1 min read

"Embrace, extend, extinguish" as covering fire

(interpreting and combining two concepts and an essay while not having any knowledge or experience about software as a business, don't mind me)

What creates the "[covering] fire" in the software version of "Fire and Motion"?

Is it purely psychological on the developers' part? No, because (I think) it's about convincing the customers more than the devs, per the essay: "OK, you don’t have to buy from us... But make sure that you get a product that supports (XML / SOAP / CDE / J2EE) because otherwise you’ll be Locked In The Trunk." (Emphasis mine.

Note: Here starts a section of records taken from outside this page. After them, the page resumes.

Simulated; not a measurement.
{"formula": "KCu2P", "space_group": "I4_1/amd", "property": "spin–orbit splittings at the band edges", "method": {"name": "r²SCAN with spin–orbit coupling", "program": "dft", "known_error": "In our tests on 11 semiconductors with no atom heavier than tellurium, r²SCAN's split-off energies were typically 5% under the measured ones (in Carrier and Wei, arXiv:cond-mat/0403409), while its gaps are usually too narrow, and its spin splittings have had only one test against measurement (Sakano et al., arXiv:1205.3005)."}, "notes": ["The bands, and so the gap, were made self-consistent with spin–orbit coupling, with no atom moved.", "The crystal has an inversion, which with time reversal keeps every level twofold, so no band's spins are split."], "caution": "The crystal's structure or ground state is in some doubt; see the notes after the results.", "values": {"r²SCAN_gap_without_the_coupling_eV": 0.81, "r²SCAN_gap_with_the_coupling_eV": 0.8, "valence_top_at": "Γ", "conduction_bottom_at": "Γ", "valence_spin_splitting_meV": 0, "valence_spin_splitting_coefficient_α_eV_Å": 0, "conduction_spin_splitting_meV": 0, "conduction_spin_splitting_coefficient_α_eV_Å": 0}, "structure": {"origin_choice": 2, "cell": {"a": 5.174, "c": 14.113}, "sites": [["K", "4a", 0, 0.75, 0.125], ["Cu", "8d", 0, 0, 0.5], ["P", "4b", 0, 0.25, 0.375]], "relaxed_in": "r²SCAN", "starting_structure": "a calculated one from the Alexandria database"}, "ground_state": {"method": "r²SCAN", "program": "dft", "energy_above_hull_meV_per_atom": 86, "magnetic_order": "none"}, "notes_on_the_results": {"notes": ["Without the coupling, neither edge is a threefold level that lies clear of the other bands, so no split-off energy is given.", "The remaining notes are on the crystal's structure and ground state.", "Another structure of this formula, one from our own calculations in space group Cmcm, lies 82 meV per atom below the crystal.", "At its size, the gap in r²SCAN is typically 20 to 40% too narrow, by our tests, and can be under half the real one."]}, "run_times": {"this_property": ["r²SCAN+SOC single point with band energies (8 atoms, 72 k-points, with a search for the band edges over many further k-points): 8 s on 16 vCPUs (Intel Xeon)."]}}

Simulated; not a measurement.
{"formula": "Sr2AlH7", "space_group": "C2/c", "property": "spin–orbit splittings at the band edges", "method": {"name": "r²SCAN with spin–orbit coupling", "program": "dft", "known_error": "In our tests on 11 semiconductors with no atom heavier than tellurium, r²SCAN's split-off energies were typically 5% under the measured ones (in Carrier and Wei, arXiv:cond-mat/0403409), while its gaps are usually too narrow, and its spin splittings have had only one test against measurement (Sakano et al., arXiv:1205.3005)."}, "notes": ["The bands, and so the gap, were made self-consistent with spin–orbit coupling, with no atom moved.", "The crystal has an inversion, which with time reversal keeps every level twofold, so no band's spins are split.", "Coordinates of k are in the reciprocal axes of the conventional cell.", "The remaining notes are on the crystal's structure and ground state.", "The gap in r²SCAN is typically 20 to 30% too narrow, by our tests."], "structure": {"cell": {"a": 13.544, "b": 9.74, "c": 7.99, "beta": 115.17}, "sites": [["Sr", "8f", 0.0939, 0.1701, 0.0214], ["Sr", "8f", 0.1388, 0.4285, 0.4769], ["Al", "8f", 0.1723, 0.1477, 0.6928], ["H", "8f", 0.0587, 0.399, 0.1274], ["H", "8f", 0.0744, 0.0413, 0.7059], ["H", "8f", 0.0893, 0.1709, 0.4596], ["H", "8f", 0.0967, 0.2882, 0.7269], ["H", "8f", 0.2339, 0.2426, 0.3305], ["H", "8f", 0.2391, 0.0045, 0.6671], ["H", "8f", 0.2489, 0.3581, 0.0736]], "relaxed_in": "r²SCAN", "starting_structure": "a calculated one from the Materials Project"}, "values": {"r²SCAN_gap_without_the_coupling_eV": 3.59, "r²SCAN_gap_with_the_coupling_eV": 3.58, "valence_top_at": "near k = (0.25, 0, −0.46)", "conduction_bottom_at": "near k = (0, 0.58, 0)", "valence_spin_splitting_meV": 0, "valence_spin_splitting_coefficient_α_eV_Å": 0, "conduction_spin_splitting_meV": 0, "conduction_spin_splitting_coefficient_α_eV_Å": 0}, "ground_state": {"method": "r²SCAN", "program": "dft", "energy_above_hull_meV_per_atom": 0, "magnetic_order": "none"}, "notes_on_the_results": {"notes": ["Without the coupling, neither edge is a threefold level that lies clear of the other bands, so no split-off energy is given."]}, "run_times": {"this_property": ["r²SCAN+SOC single point with band energies (40 atoms, 24 k-points, with a search for the band edges over many further k-points): 29 s on 16 vCPUs (Intel Xeon)."]}}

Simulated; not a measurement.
{"formula": "NaCdSbTe3", "space_group": "P2_1/m", "property": "Mössbauer parameters", "of": {"nucleus": "121Sb"}, "method": {"name": "r²SCAN+rVV10", "program": "dft", "known_error": "In our tests its isomer shifts missed 16 measured ones by 0.5 mm/s on average, and its quadrupole couplings missed 83 measured ones of various elements, three of them Sb's, by 10% in the median."}, "notes": ["The parameters are for atoms at rest. Velocities are for the γ ray of 37.13 keV. The coupling is eQVzz, for the ground level's tabulated quadrupole moment Q of −543 mb (Stone, IAEA, INDC(NDS)-0833, 2021).", "The isomer shift is against InSb, from the density at the nucleus by a straight line that is fitted to the measured shifts of 16 sites. In our tests that line put InSb itself at +0.47 mm/s, and not at zero. How well it ranks similar crystals hasn't been tested.", "Spin–orbit coupling is left out, which can move the gradients at and beside Sb and Te. In our tests it moved some heavy elements' by next to nothing, and Bi's in Bi₂Se₃ by over half.", "The remaining notes are on the crystal's structure and ground state.", "The gap in r²SCAN+rVV10 is typically 20 to 30% too narrow, by our tests.", "With spin–orbit coupling a gap in r²SCAN+rVV10 is usually too narrow, so it needn't be nearer the real one than the gap without."], "structure": {"cell": {"a": 8.821, "b": 4.41, "c": 10.212, "beta": 102.1}, "sites": [["Na", "2e", 0.1975, 0.25, 0.2472], ["Cd", "2e", 0.0887, 0.25, 0.6034], ["Sb", "2e", 0.67, 0.25, 0.1306], ["Te", "2e", 0.0934, 0.25, 0.8797], ["Te", "2e", 0.5752, 0.25, 0.8458], ["Te", "2e", 0.752, 0.25, 0.4829]], "relaxed_in": "r²SCAN+rVV10", "starting_structure": "a calculated one from the Alexandria database"}, "values": {"sites": {"Sb": {"isomer_shift_mm_per_s": -6.58, "quadrupole_coupling_mm_per_s": 3.41, "Vzz_1e21_V_per_m2": -7.78, "asymmetry": 0.05, "Vzz_axis": "towards a neighbouring Te"}}}, "ground_state": {"method": "r²SCAN+rVV10", "program": "dft", "energy_above_hull_meV_per_atom": 51, "magnetic_order": "none"}, "notes_on_the_results": {"notes": ["By Löwdin's projections, Sb's valence shell holds 1.94 s and 2.69 p electrons, of which the p orbital along the axis of Vzz holds 0.92 electrons, and the two across it 0.88 each on average. These counts move charge from anions to cations, so they compare only between sites with like neighbours, and to about 0.03 electron. In our tests an imbalance of under 0.2 electron followed the gradient poorly. In a few test crystals an s electron was worth about −19 mm/s of shift, and a p electron +1."]}, "run_times": {"this_property": ["r²SCAN+rVV10 single point with electric field gradients (12 atoms, 100 k-points): 17 s on 16 vCPUs (Intel Xeon).", "r²SCAN+rVV10 single point (12 atoms, 100 k-points): 22 s on 16 vCPUs (Intel Xeon).", "Together these used 10 vCPU-minutes."]}}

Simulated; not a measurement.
{"formula": "RbSmO2", "space_group": "R-3m", "property": "effective masses", "method": {"name": "r²SCAN without spin–orbit coupling or phonons, as the bare bands' conductivity masses, averaged over each edge's carriers at 300 K", "program": "Our DFT code and BoltzTraP2 26.3.1", "known_error": "We have no test with 4f electrons in the core, and in our tests against HSE06 with spin–orbit coupling, r²SCAN's mean masses were 8% off for the electrons of 12 semiconductors and 13% off for the holes of nine, which were mostly too light."}, "notes": ["A carrier's mass is the harmonic mean over directions.", "The distance to the next band is the least at one k-point, among the states within 0.1 eV of the edge.", "Real 4f levels, which are left out, can lie within the gap, and then take the place of a band edge.", "Coordinates of k are in the reciprocal axes of the conventional cell.", "The remaining notes are on the crystal's structure and ground state.", "Sm is calculated as trivalent, with its 4f electrons held in the core, so their moment and levels are left out. Its PAW file is pslibrary's, regenerated with an added f projector that was set by agreement with VASP.", "The gap in r²SCAN is usually too narrow, but the 4f levels that are left out, above all Pr's and Tb's, can really lie inside a wide gap, and make the real one narrower still."], "structure": {"cell": {"a": 3.582, "c": 19.619}, "sites": [["Rb", "3a", 0, 0, 0], ["Sm", "3b", 0, 0, 0.5], ["O", "6c", 0, 0, 0.2267]], "relaxed_in": "r²SCAN", "starting_structure": "a measured one from the Crystallography Open Database"}, "values": {"electron_mass_mₑ": 0.6, "electron_masses_by_direction_mₑ": {"in the ab plane": 0.59, "along c": 0.62}, "electron_density_of_states_mass_mₑ": 1.3, "effective_density_of_conduction_states_at_300_K_per_cm3": 3.9e+19, "conduction_bottom_at": "zone-boundary point k = (0, 0.5, 1)", "distance_to_the_next_conduction_band_eV": 2.35, "hole_mass_mₑ": 2.4, "hole_masses_by_direction_mₑ": {"in the ab plane": 2.0, "along c": 3.9}, "hole_density_of_states_mass_mₑ": 7.6, "effective_density_of_valence_states_at_300_K_per_cm3": 5.3e+20, "valence_top_at": "Γ", "distance_to_the_next_valence_band_eV": 0.0}, "ground_state": {"method": "r²SCAN", "program": "our DFT code", "energy_above_hull_meV_per_atom": 0, "magnetic_order_without_4f_moments": "none"}, "notes_on_the_results": {"notes": ["Two bands meet at the valence top."]}, "run_times": {"this_property": ["Our DFT code, r²SCAN single point with band energies, 5 runs (4 atoms, 196 k-points): from 7 s (bands at 98 k-points) to 10 s (bands at 320 k-points) on 4 vCPUs (AMD EPYC), summing to 42 s.", "BoltzTraP2, band interpolation and Boltzmann transport (4 atoms, 4 bands, 607 irreducible k-points): 11 s on 4 vCPUs (Intel Xeon).", "Together these used 3.5 vCPU-minutes."]}}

Link removed 'cause it's broke and I didn't care to look on the Wayback Machine.)

Call the company doing this covering fire "Oracle," to match the essay. It's the customers' demands that make "Oracle's" actions effective as "covering fire." This seems especially true for the examples given in the essay. But is that the only route? Can "Oracle" create "covering fire" in other ways? Or, can a company make it more effective by doing more than just marketing?

I think "embrace, extend, extinguish" represents a way of enhancing covering fire. Namely: A company ("Oracle") with a dominant market share in some software market (1) implements in their software some standardized API, but then (2) extends it with their own specific stuff which many of their customers will want to use, then (3) uses that extension and its customers' dependence on it as covering fire.

Except maybe not, because covering fire means forcing change, and it's not clear to me how that would work in this case. A third party could try to re-implement the extensions, right? As long as they're busy doing that, the extensions are effective as covering fire. But what keeps them from succeeding and moving on? I suppose new features and the new bugs they cause in old code? If I recall correctly, the original essay suggests that "covering fire" is/can be a matter of coming out with more new technologies or features faster than "Oracle's" competitors can implement them, possibly by redeveloping the same technology with many different incompatible interfaces or extensions. I'm not sure I understood that entirely, though.

Does this get me any closer to understanding anything? Hard to tell.